● Activity
Set down exactly the lines of the listing below that begin at the one containing "K 8.909 4.97 -4.004" and end at the last line, both included.

● Extracted records
Relaxed structures: CsK3Au2Sb2

One point defect at a time was put into CsK3Au2Sb2: Cs vacancy; Au vacancy; K interstitial. The perfect cell has 32 atoms. Its lattice was held, and the atoms relaxed.

CsK3Au2Sb2 (Pm), relaxed in r2SCAN+rVV10:
{"group": "Pm", "cell": {"a": 6.31, "b": 6.642, "c": 7.043, "beta": 108.14}, "sites": [["Au", "2c", 0.5195, 0.2604, 0.1573], ["Cs", "1a", 0.9781, 0, 0.0048], ["K", "1a", 0.3269, 0, 0.6856], ["K", "1b", 0.0447, 0.5, 0.3017], ["K", "1b", 0.6896, 0.5, 0.6247], ["Sb", "1a", 0.7339, 0, 0.4352], ["Sb", "1b", 0.2741, 0.5, 0.8709]]}

A neutral Cs vacancy in CsK3Au2Sb2 (Pm), 32-atom cell, spin-polarized, relaxed in r2SCAN:
31
Lattice="-4.2103 6.7914 -6.646 4.2103 6.7914 6.646 8.5444 0 -6.8193" pbc="T T T"
Sb 1.722 6.791 -10.458
K -1.348 6.791 -8.72
K 4.637 6.791 -8.549
Sb 4.436 3.379 -7.578
Sb 4.436 10.204 -7.578
Cs 8.275 6.791 -6.789
Au -1.37 5.034 -5.684
Au -1.37 8.549 -5.684
Au 5.184 1.743 -5.647
Au 5.204 5.024 -5.636
Au 5.204 8.559 -5.636
Au 5.184 11.84 -5.647
K 1.898 4.292 -5.1
K 1.898 9.291 -5.1
K 8.251 3.341 -4.799
K 8.251 10.242 -4.799
Sb -0.658 6.791 -3.85
Sb 5.811 6.791 -3.761
K -1.046 3.401 -2.647
K -1.046 10.182 -2.647
K 5.277 3.343 -2.537
K 5.277 10.239 -2.537
K 9.015 6.791 -2.119
K 2.718 6.791 -2.039
Sb 2.056 3.412 -0.957
Sb 2.056 10.17 -0.957
Cs 12.546 6.791 -0.181
Cs 6.23 6.791 0.249
Au 2.893 5.018 0.97
Au 2.893 8.564 0.97
Sb 3.454 6.791 2.838

A neutral Cs vacancy in CsK3Au2Sb2 (Pm), 32-atom cell, spin-polarized, relaxed in PBEsol:
31
Lattice="-4.2443 6.6038 -6.6054 4.2443 6.6038 6.6054 8.4749 0 -6.69" pbc="T T T"
Sb 1.753 6.604 -10.337
K -1.375 6.604 -8.743
K 4.599 6.604 -8.419
Sb 4.289 3.26 -7.473
Sb 4.289 9.947 -7.473
Cs 8.237 6.604 -6.666
Au -1.409 4.904 -5.633
Au -1.409 8.303 -5.633
Au 5.123 1.681 -5.546
Au 5.164 4.839 -5.538
Au 5.164 8.369 -5.538
Au 5.123 11.526 -5.546
K 1.83 4.109 -4.98
K 1.83 9.099 -4.98
K 8.197 3.206 -4.648
K 8.197 10.002 -4.648
Sb -0.666 6.604 -3.777
Sb 5.814 6.604 -3.697
K -1.11 3.309 -2.569
K -1.11 9.899 -2.569
K 5.215 3.248 -2.416
K 5.215 9.96 -2.416
K 9.015 6.604 -2.119
K 2.729 6.604 -2.033
Sb 1.986 3.297 -0.955
Sb 1.986 9.91 -0.955
Cs 12.527 6.604 -0.156
Cs 6.224 6.604 0.207
Au 2.922 4.844 0.964
Au 2.922 8.364 0.964
Sb 3.543 6.604 2.807

A neutral Cs vacancy in CsK3Au2Sb2 (Pm), 32-atom cell, spin-polarized, relaxed in r2SCAN+rVV10:
31
Lattice="-4.187 6.642 -6.6498 4.187 6.642 6.6498 8.4314 0 -6.7816" pbc="T T T"
Sb 1.717 6.642 -10.411
K -1.388 6.642 -8.783
K 4.578 6.642 -8.499
Sb 4.329 3.293 -7.554
Sb 4.329 9.991 -7.554
Cs 8.178 6.642 -6.771
Au -1.377 4.921 -5.698
Au -1.377 8.363 -5.698
Au 5.1 1.71 -5.593
Au 5.133 4.895 -5.595
Au 5.133 8.389 -5.595
Au 5.1 11.574 -5.593
K 1.845 4.098 -5.027
K 1.845 9.186 -5.027
K 8.154 3.262 -4.74
K 8.154 10.022 -4.74
Sb -0.663 6.642 -3.841
Sb 5.789 6.642 -3.727
K -1.075 3.329 -2.639
K -1.075 9.955 -2.639
K 5.213 3.267 -2.466
K 5.213 10.017 -2.466
K 2.685 6.642 -2.082
K 8.943 6.642 -2.102
Sb 1.99 3.335 -0.986
Sb 1.99 9.949 -0.986
Cs 12.396 6.642 -0.167
Cs 6.171 6.642 0.206
Au 2.905 4.884 0.952
Au 2.905 8.4 0.952
Sb 3.475 6.642 2.827

A neutral Au vacancy in CsK3Au2Sb2 (Pm), 32-atom cell, relaxed in r2SCAN:
31
Lattice="-4.2103 6.7914 -6.646 4.2103 6.7914 6.646 8.5444 0 -6.8193" pbc="T T T"
Sb 1.701 6.774 -10.541
K 4.969 6.761 -8.869
K -1.441 6.785 -8.846
Sb 4.198 3.402 -7.571
Sb 4.196 10.168 -7.602
Cs 8.413 6.84 -6.796
Cs 8.527 0.069 -6.705
Cs 2.043 6.767 -6.716
Au 5.147 1.75 -5.719
Au -1.215 5.015 -5.661
Au 5.128 5.061 -5.715
Au 5.137 8.543 -5.72
Au 5.143 11.811 -5.734
K 8.084 3.504 -4.814
K 1.706 10.113 -4.762
K 8.15 10.199 -4.808
K 1.76 3.435 -4.673
Sb 5.916 6.804 -3.874
Sb -0.447 6.739 -3.847
K 5.186 3.408 -2.61
K 5.197 10.183 -2.593
K -1.16 3.366 -2.457
K -1.197 10.167 -2.543
K 2.779 6.784 -2.151
K 9.166 6.794 -2.183
Sb 2.017 10.189 -0.889
Sb 2.056 3.351 -0.792
Cs 6.241 6.793 -0.022
Au 2.954 5.017 1.018
Au 2.985 8.59 1.017
Sb 3.702 6.8 2.845

A neutral Au vacancy in CsK3Au2Sb2 (Pm), 32-atom cell, relaxed in PBEsol:
31
Lattice="-4.2443 6.6038 -6.6054 4.2443 6.6038 6.6054 8.4749 0 -6.69" pbc="T T T"
Cs 4.216 6.649 -13.213
Sb 1.68 6.579 -10.407
K -1.456 6.604 -8.794
K 4.921 6.571 -8.787
Sb 4.081 3.302 -7.458
Sb 4.081 9.894 -7.507
Cs 2.007 6.572 -6.652
Cs 8.34 6.657 -6.711
Au 5.094 1.69 -5.625
Au -1.254 4.834 -5.606
Au 5.077 4.925 -5.625
Au 5.083 8.319 -5.632
Au 5.087 11.479 -5.638
K 8.018 3.396 -4.677
K 1.67 9.86 -4.67
K 8.089 9.906 -4.658
K 1.71 3.32 -4.563
Sb -0.431 6.535 -3.816
Sb 5.928 6.626 -3.792
K 5.125 3.319 -2.506
K -1.244 9.885 -2.499
K 5.131 9.9 -2.475
K -1.204 3.275 -2.372
K 2.779 6.598 -2.172
K 9.161 6.607 -2.159
Sb 1.943 9.895 -0.881
Sb 2.003 3.277 -0.754
Cs 6.232 6.611 -0.023
Au 2.954 4.938 1.012
Au 2.979 8.352 1.021
Sb 3.792 6.633 2.858

A neutral Au vacancy in CsK3Au2Sb2 (Pm), 32-atom cell, relaxed in r2SCAN+rVV10:
31
Lattice="-4.187 6.642 -6.6498 4.187 6.642 6.6498 8.4314 0 -6.7816" pbc="T T T"
Cs 4.215 6.692 -13.326
Sb 1.666 6.63 -10.508
K -1.452 6.637 -8.839
K 4.882 6.616 -8.843
Sb 4.102 3.329 -7.572
Sb 4.108 9.948 -7.602
Cs 8.282 6.686 -6.774
Cs 1.974 6.623 -6.716
Au 5.072 1.722 -5.697
Au -1.219 4.875 -5.651
Au 5.053 4.943 -5.692
Au 5.061 8.366 -5.694
Au 5.074 11.545 -5.708
K 8.008 3.411 -4.758
K 1.679 9.894 -4.743
K 8.075 9.967 -4.75
K 1.753 3.348 -4.641
Sb -0.452 6.595 -3.842
Sb 5.859 6.655 -3.838
K 5.128 3.334 -2.586
K 5.128 9.961 -2.567
K -1.194 9.945 -2.542
K -1.153 3.293 -2.429
K 2.739 6.634 -2.151
K 9.059 6.646 -2.162
Sb 1.97 9.959 -0.91
Sb 2.032 3.275 -0.787
Cs 6.158 6.644 -0.019
Au 2.928 4.927 1.027
Au 2.954 8.414 1.03
Sb 3.698 6.664 2.878

A neutral K interstitial in CsK3Au2Sb2 (Pm), 32-atom cell, relaxed in r2SCAN:
33
Lattice="-4.2103 6.7914 -6.646 4.2103 6.7914 6.646 8.5444 0 -6.8193" pbc="T T T"
Sb 1.47 6.806 -10.534
K 4.781 6.881 -8.979
Sb 4.222 10.178 -7.651
Sb 4.266 3.648 -7.432
Cs 8.235 6.887 -7.048
Cs 2.006 6.915 -6.692
Cs 8.472 13.043 -6.649
K 7.592 2.716 -5.651
Au -1.164 4.924 -5.724
Au -1.347 8.726 -5.645
Au 5.194 8.686 -5.635
Au 5.165 11.635 -5.587
Au 5.267 5.242 -5.549
Au 4.615 1.897 -5.421
K 1.704 3.439 -4.693
K 8.274 9.833 -4.588
K 1.946 10.166 -4.608
K 8.952 5.099 -4.033
Sb -0.614 6.819 -3.956
Sb 6.027 7.016 -3.738
K -1.195 3.486 -2.64
K 5.174 3.491 -2.473
K -1.08 10.041 -2.471
K 5.265 10.3 -2.411
K 2.762 6.788 -2.271
K 2.671 0.137 -2.083
K 9.201 7.086 -1.531
Sb 1.899 3.554 -0.899
Sb 2.097 10.005 -0.877
Cs 6.043 6.713 0.115
Au 3.068 4.946 1.08
Au 2.836 8.401 1.116
Sb 3.569 6.726 3.036

A neutral K interstitial in CsK3Au2Sb2 (Pm), 32-atom cell, relaxed in PBEsol:
33
Lattice="-4.2443 6.6038 -6.6054 4.2443 6.6038 6.6054 8.4749 0 -6.69" pbc="T T T"
Sb 1.456 6.578 -10.431
K 4.728 6.672 -8.905
Sb 4.116 9.85 -7.545
Sb 4.12 3.553 -7.294
Cs 8.173 6.676 -6.941
Cs 1.892 6.727 -6.681
Cs 8.495 12.814 -6.524
Au -1.227 4.749 -5.655
Au 5.121 8.325 -5.586
Au -1.318 8.52 -5.572
K 7.386 2.794 -5.495
Au 5.094 5.259 -5.525
Au 5.148 11.235 -5.504
Au 4.512 1.818 -5.298
K 1.634 3.351 -4.58
K 8.169 9.608 -4.491
K 1.893 9.889 -4.526
K 9.029 4.972 -3.919
Sb -0.583 6.614 -3.906
Sb 6.074 6.798 -3.617
K -1.255 3.364 -2.595
K 5.111 3.411 -2.369
K -1.106 9.763 -2.38
K 2.778 6.587 -2.313
K 5.193 9.979 -2.304
K 2.707 0.126 -2.103
K 9.25 6.879 -1.41
Sb 2.026 9.7 -0.852
Sb 1.831 3.451 -0.847
Cs 6.047 6.538 0.113
Au 3.114 4.859 1.035
Au 2.834 8.1 1.098
Sb 3.684 6.533 3.051

A neutral K interstitial in CsK3Au2Sb2 (Pm), 32-atom cell, relaxed in r2SCAN+rVV10:
33
Lattice="-4.187 6.642 -6.6498 4.187 6.642 6.6498 8.4314 0 -6.7816" pbc="T T T"
Sb 1.469 6.641 -10.48
K 4.711 6.715 -8.935
Sb 4.143 9.952 -7.62
Sb 4.164 3.549 -7.405
Cs 8.127 6.737 -6.99
Cs 1.92 6.752 -6.686
Cs 8.358 12.836 -6.65
Au -1.188 4.801 -5.697
K 7.462 2.718 -5.582
Au 5.103 8.433 -5.63
Au -1.358 8.519 -5.613
Au 5.093 11.38 -5.56
Au 5.142 5.174 -5.548
Au 4.544 1.825 -5.387
K 1.662 3.348 -4.639
K 8.155 9.7 -4.573
K 1.897 9.964 -4.599
K 8.909 4.97 -4.004
Sb -0.605 6.651 -3.903
Sb 5.987 6.846 -3.686
K -1.201 3.387 -2.614
K 5.115 3.414 -2.449
K -1.074 9.819 -2.45
K 5.196 10.05 -2.38
K 2.728 6.628 -2.288
K 2.661 0.091 -2.085
K 9.105 6.916 -1.53
Sb 1.879 3.449 -0.894
Sb 2.049 9.796 -0.89
Cs 5.983 6.601 0.089
Au 3.046 4.894 1.028
Au 2.811 8.203 1.096
Sb 3.595 6.584 3.044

● Exercise response
K 8.909 4.97 -4.004
Sb -0.605 6.651 -3.903
Sb 5.987 6.846 -3.686
K -1.201 3.387 -2.614
K 5.115 3.414 -2.449
K -1.074 9.819 -2.45
K 5.196 10.05 -2.38
K 2.728 6.628 -2.288
K 2.661 0.091 -2.085
K 9.105 6.916 -1.53
Sb 1.879 3.449 -0.894
Sb 2.049 9.796 -0.89
Cs 5.983 6.601 0.089
Au 3.046 4.894 1.028
Au 2.811 8.203 1.096
Sb 3.595 6.584 3.044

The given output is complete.